▶ Work instruction
Answer these questions from the two abstracts on computer-assisted language teaching.
1. At which university was Nihongo Partner developed?
2. What can instructors use to integrate their original video segments into the program's standard library?
3. According to the abstract under Nina Garrett's name, what do most CALL projects focus on?

Start of Text shown

Nihongo Partner: Interactive Multimedia Program You Can Customize For Your Oral Communication Class
Masashi Kato
Role-playing based on model dialogues is a very effective activity for teaching communicative skills, if properly performed. Nihongo Partner (NP), a computer based interactive multimedia program developed at University of Washington, enables students to master model dialogues effortlessly and to perform them properly in real situations. NP contains a library of QuickTime short video segments which focus on a specific task or situation and an interface which helps learners practice the dialogues presented in those video segments. Instructors can easily integrate their original video segments into NP’s standard library using NP Author if segments already included in the library are not suitable for their purposes.

Are We on the Right Path to Reach our Long-Term Goals?
Nina Garrett
Most CALL projects focus on materials development and/or faculty development, meaning teaching faculty the capabilities for materials development for specific skills, specific courses, specific languages. We can claim that this approach is the necessary basis for curriculum development leading to significant improvements in language education–surely our long-range goal–but I will argue that it is far from a sufficient basis. CALL is no longer a lone-ranger enterprise; we need to consider new directions and new paradigms for curriculum development in CALL from the beginning of any initiative in materials or faculty development.

End of Text shown
Start of Record extracts

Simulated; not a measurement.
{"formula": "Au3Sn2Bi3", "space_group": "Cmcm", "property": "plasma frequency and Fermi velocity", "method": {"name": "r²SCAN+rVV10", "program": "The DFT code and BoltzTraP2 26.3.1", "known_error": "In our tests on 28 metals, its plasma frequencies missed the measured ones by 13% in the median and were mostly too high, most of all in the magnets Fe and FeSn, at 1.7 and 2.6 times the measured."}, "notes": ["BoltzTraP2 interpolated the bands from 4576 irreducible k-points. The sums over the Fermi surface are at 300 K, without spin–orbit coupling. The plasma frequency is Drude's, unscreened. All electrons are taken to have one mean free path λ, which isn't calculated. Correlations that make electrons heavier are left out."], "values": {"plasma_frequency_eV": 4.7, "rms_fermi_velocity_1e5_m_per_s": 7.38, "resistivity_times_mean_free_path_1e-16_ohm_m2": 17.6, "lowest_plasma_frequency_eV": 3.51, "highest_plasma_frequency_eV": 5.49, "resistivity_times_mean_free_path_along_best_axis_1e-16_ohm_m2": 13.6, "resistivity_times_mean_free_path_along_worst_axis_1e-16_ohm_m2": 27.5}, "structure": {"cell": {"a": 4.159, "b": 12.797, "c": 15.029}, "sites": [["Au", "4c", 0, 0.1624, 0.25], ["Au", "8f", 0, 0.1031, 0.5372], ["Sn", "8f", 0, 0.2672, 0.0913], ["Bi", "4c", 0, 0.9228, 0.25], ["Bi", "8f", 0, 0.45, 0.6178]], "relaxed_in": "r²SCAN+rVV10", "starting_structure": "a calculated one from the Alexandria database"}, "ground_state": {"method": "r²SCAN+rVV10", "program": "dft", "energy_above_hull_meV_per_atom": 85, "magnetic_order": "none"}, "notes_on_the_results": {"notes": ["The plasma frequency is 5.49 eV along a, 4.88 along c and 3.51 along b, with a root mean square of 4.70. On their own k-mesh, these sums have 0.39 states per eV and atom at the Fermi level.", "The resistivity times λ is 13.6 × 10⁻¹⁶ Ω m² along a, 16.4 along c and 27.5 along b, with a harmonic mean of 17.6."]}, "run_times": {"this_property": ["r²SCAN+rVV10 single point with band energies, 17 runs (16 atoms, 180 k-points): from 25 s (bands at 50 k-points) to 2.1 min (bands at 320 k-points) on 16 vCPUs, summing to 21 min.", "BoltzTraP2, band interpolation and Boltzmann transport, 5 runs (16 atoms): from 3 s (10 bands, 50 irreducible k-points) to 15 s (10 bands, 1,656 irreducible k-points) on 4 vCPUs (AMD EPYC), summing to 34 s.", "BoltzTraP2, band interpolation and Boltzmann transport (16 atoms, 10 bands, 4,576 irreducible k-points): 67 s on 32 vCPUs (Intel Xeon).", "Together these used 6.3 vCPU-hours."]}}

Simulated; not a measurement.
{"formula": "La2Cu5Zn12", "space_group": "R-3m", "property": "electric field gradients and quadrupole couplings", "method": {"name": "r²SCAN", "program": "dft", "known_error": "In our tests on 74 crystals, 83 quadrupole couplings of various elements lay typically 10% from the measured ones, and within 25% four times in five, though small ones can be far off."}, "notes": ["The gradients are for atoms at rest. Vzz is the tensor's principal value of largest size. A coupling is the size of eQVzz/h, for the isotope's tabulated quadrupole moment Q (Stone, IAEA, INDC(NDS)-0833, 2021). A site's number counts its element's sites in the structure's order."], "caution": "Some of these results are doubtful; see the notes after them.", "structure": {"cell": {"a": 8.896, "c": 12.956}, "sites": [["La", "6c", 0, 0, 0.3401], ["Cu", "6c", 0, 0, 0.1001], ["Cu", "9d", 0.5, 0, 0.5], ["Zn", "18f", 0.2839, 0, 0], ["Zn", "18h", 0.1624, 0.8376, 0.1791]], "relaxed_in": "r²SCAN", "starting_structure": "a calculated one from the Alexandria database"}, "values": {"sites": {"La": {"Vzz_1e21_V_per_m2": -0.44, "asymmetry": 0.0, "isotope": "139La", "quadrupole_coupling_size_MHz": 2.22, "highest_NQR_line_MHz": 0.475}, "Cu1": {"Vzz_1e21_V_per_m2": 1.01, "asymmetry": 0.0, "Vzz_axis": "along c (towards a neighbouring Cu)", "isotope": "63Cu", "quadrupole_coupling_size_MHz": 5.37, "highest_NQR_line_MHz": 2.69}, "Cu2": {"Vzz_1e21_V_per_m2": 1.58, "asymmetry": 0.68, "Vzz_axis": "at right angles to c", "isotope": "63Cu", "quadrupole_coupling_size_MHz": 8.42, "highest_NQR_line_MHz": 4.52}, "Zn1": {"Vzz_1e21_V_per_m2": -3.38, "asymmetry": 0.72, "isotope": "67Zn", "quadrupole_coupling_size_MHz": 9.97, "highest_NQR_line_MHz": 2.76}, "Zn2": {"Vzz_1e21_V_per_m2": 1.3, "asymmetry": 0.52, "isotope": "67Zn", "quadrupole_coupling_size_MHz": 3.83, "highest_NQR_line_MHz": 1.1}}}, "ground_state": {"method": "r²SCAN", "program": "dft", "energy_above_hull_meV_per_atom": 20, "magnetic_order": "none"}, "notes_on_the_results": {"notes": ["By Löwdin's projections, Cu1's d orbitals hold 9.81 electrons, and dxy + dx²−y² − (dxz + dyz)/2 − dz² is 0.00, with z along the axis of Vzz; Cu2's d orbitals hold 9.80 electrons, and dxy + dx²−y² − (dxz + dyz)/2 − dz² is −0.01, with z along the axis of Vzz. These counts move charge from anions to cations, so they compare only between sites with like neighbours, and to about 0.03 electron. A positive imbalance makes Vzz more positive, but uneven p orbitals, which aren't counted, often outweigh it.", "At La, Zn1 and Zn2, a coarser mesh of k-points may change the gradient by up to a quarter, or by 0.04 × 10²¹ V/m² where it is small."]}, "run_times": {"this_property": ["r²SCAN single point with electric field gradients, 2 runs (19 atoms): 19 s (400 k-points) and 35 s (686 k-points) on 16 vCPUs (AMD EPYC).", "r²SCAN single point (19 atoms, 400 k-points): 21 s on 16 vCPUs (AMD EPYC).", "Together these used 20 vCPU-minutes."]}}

End of Record extracts
Start of Record extracts

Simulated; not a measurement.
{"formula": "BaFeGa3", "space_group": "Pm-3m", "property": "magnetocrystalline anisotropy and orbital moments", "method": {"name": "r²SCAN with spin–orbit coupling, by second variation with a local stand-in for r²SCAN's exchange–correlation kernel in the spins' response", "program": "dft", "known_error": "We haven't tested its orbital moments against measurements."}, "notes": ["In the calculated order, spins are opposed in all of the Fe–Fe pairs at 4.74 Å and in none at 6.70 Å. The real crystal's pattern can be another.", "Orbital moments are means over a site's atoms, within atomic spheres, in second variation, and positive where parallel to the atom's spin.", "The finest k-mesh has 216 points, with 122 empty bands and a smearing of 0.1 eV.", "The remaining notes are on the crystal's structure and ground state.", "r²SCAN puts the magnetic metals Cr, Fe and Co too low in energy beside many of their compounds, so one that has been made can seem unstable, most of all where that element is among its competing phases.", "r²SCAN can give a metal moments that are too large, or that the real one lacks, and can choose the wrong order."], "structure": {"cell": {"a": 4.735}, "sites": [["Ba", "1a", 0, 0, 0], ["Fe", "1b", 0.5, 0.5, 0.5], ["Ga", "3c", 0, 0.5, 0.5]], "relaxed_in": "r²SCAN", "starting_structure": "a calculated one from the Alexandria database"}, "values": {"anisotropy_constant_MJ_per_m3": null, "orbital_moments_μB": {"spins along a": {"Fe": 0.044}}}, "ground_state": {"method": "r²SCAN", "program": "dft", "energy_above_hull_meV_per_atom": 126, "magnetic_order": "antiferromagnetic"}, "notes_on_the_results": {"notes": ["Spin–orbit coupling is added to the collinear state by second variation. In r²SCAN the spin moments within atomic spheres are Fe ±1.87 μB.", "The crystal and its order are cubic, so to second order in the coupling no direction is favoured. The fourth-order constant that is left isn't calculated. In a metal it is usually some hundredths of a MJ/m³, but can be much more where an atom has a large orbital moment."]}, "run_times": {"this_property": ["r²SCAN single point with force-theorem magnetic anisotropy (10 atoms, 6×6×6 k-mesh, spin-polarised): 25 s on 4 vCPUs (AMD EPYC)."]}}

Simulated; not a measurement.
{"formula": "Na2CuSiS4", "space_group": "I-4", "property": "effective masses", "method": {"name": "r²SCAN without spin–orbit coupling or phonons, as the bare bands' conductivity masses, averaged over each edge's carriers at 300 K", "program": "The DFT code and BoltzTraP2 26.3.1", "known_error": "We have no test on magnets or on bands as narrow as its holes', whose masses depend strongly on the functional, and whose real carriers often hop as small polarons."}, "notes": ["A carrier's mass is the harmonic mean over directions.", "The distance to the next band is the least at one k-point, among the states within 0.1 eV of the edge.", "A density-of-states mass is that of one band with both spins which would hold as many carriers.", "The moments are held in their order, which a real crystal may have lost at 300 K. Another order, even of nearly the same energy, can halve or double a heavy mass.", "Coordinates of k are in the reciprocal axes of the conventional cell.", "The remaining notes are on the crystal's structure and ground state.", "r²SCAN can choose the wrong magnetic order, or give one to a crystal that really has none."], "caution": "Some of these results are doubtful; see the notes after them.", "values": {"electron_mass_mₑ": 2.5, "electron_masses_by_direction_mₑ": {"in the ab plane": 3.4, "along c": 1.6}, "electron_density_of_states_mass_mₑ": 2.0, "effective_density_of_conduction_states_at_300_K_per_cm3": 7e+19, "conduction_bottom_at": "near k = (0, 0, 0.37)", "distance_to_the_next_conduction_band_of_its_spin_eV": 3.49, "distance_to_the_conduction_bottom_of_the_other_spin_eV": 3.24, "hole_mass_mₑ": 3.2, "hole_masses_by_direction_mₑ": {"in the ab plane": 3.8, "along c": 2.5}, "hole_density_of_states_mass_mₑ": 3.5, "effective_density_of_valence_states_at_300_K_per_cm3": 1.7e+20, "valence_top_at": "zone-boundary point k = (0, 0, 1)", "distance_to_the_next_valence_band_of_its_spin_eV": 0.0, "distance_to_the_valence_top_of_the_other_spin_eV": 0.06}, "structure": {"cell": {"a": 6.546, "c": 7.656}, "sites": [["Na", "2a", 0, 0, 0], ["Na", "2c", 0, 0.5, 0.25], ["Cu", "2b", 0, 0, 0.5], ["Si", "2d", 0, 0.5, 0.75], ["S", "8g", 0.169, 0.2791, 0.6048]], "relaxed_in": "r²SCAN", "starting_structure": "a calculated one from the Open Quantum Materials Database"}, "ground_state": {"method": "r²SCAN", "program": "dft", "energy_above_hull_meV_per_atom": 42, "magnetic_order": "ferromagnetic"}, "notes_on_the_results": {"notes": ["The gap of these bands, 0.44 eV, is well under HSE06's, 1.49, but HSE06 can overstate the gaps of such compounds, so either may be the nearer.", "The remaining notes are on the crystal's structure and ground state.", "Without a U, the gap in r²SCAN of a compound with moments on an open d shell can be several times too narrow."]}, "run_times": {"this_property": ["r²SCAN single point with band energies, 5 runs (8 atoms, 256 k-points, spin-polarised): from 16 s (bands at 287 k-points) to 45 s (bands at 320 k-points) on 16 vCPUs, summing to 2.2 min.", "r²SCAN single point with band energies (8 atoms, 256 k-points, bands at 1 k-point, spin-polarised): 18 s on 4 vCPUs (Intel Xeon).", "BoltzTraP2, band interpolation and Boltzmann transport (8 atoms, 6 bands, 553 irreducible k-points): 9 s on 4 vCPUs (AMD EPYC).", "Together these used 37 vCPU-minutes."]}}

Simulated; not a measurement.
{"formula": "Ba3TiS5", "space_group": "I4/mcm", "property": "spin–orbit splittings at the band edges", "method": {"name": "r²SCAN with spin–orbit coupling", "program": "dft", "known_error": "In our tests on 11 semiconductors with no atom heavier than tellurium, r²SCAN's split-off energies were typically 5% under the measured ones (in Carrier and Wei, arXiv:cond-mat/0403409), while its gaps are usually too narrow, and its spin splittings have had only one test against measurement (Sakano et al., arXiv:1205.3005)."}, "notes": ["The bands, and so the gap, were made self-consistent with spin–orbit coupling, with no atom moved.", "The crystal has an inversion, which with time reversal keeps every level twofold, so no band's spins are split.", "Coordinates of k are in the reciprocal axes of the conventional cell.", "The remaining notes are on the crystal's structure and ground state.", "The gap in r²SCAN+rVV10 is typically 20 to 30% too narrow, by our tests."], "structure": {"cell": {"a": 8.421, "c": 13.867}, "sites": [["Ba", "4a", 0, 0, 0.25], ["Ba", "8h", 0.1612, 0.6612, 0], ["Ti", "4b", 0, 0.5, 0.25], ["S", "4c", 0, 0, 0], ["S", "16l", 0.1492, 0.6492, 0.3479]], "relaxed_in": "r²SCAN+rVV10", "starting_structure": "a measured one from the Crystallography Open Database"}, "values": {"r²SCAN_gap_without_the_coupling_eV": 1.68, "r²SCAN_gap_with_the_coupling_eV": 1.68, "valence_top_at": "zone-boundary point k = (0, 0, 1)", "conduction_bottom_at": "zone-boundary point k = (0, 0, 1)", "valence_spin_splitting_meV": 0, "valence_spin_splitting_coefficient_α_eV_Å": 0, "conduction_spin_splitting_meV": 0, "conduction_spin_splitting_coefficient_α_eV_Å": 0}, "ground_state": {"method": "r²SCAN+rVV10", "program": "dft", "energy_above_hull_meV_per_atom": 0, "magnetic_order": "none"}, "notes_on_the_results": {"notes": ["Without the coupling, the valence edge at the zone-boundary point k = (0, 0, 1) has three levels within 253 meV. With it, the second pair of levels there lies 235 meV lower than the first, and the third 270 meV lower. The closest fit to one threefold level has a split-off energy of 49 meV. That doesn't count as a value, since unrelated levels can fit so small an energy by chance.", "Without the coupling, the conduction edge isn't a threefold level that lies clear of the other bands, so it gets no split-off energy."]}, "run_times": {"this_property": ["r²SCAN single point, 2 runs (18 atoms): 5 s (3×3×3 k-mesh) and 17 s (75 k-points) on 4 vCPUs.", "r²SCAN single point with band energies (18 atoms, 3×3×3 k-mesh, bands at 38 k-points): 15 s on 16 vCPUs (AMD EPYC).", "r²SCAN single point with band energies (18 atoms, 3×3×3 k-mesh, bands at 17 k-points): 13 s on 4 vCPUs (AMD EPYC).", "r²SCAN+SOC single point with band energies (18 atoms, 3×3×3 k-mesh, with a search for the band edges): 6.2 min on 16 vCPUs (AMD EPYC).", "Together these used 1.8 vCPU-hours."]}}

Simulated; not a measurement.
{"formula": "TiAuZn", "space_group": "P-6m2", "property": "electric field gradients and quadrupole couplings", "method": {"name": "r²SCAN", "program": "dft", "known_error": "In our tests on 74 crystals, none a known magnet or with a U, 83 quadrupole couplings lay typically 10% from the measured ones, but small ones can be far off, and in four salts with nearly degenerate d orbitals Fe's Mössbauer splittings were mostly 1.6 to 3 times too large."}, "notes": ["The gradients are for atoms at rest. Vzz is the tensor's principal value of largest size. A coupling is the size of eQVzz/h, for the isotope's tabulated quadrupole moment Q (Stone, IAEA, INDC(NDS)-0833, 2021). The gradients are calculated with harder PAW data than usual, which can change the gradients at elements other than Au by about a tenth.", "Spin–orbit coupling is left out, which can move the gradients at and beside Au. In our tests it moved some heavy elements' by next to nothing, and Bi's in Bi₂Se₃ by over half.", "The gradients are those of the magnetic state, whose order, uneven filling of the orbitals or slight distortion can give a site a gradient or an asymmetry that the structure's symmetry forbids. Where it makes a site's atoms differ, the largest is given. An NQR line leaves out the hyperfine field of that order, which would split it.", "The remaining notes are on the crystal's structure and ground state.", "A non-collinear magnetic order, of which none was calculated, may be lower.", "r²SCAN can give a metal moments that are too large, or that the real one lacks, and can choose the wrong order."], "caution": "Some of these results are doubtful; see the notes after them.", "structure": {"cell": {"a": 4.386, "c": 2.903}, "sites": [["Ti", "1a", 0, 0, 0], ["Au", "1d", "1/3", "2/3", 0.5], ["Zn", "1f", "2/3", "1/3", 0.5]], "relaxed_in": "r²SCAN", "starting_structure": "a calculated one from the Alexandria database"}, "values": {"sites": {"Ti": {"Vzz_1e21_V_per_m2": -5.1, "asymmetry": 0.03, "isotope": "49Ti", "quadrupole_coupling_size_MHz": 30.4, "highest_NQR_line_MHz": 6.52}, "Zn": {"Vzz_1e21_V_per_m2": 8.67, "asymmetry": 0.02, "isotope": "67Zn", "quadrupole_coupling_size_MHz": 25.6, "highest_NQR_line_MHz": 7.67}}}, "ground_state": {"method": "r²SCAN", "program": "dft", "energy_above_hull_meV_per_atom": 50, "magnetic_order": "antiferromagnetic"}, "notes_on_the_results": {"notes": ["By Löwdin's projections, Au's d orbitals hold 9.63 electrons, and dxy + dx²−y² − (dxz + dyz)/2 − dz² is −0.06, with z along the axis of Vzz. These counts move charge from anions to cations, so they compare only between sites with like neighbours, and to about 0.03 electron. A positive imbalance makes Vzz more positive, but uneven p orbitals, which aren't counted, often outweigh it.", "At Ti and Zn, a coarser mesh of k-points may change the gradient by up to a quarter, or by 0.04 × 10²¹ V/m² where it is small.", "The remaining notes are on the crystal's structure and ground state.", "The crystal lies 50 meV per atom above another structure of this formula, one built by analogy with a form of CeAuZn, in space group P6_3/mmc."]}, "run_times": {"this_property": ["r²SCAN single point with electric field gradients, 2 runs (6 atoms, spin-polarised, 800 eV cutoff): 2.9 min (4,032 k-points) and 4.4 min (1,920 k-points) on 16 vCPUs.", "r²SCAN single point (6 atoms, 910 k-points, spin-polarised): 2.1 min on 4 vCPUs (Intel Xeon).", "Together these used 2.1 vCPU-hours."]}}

End of Record extracts
Start of Record extracts

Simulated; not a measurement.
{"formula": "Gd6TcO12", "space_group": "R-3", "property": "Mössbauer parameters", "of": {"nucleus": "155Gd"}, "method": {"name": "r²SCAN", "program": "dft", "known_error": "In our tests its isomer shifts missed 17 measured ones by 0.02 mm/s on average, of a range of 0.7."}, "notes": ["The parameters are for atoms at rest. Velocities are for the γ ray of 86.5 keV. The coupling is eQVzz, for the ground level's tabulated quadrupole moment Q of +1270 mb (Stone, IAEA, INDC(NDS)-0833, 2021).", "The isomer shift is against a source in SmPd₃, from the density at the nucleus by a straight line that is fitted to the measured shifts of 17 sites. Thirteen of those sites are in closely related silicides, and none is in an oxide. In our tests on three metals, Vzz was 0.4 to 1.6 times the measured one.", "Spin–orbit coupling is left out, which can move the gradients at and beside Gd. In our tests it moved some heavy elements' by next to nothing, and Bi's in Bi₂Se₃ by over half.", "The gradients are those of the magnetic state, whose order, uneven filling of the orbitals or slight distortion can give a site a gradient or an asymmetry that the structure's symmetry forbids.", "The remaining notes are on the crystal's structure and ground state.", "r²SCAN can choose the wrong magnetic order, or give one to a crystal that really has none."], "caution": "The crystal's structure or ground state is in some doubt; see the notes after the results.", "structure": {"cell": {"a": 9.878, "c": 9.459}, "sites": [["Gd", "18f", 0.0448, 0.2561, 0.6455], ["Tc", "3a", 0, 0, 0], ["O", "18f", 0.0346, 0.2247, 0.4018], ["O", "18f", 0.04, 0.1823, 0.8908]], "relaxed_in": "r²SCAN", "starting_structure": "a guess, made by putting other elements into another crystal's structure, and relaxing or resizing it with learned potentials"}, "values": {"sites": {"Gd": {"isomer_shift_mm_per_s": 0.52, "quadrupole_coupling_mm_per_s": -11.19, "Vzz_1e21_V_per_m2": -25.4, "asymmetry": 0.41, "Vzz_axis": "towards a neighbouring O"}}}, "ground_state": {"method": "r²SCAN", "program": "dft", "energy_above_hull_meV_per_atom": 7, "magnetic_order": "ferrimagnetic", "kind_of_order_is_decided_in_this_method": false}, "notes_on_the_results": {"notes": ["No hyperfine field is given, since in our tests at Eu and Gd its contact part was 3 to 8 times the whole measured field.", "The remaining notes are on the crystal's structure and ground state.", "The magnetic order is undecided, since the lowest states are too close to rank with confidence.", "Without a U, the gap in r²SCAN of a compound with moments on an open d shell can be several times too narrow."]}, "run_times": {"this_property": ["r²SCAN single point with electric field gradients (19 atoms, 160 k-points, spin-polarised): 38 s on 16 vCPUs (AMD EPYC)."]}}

End of Record extracts

▶ Result
1. Nihongo Partner was developed at University of Washington.
2. They can use NP Author.
3. Most CALL projects focus on materials development and/or faculty development.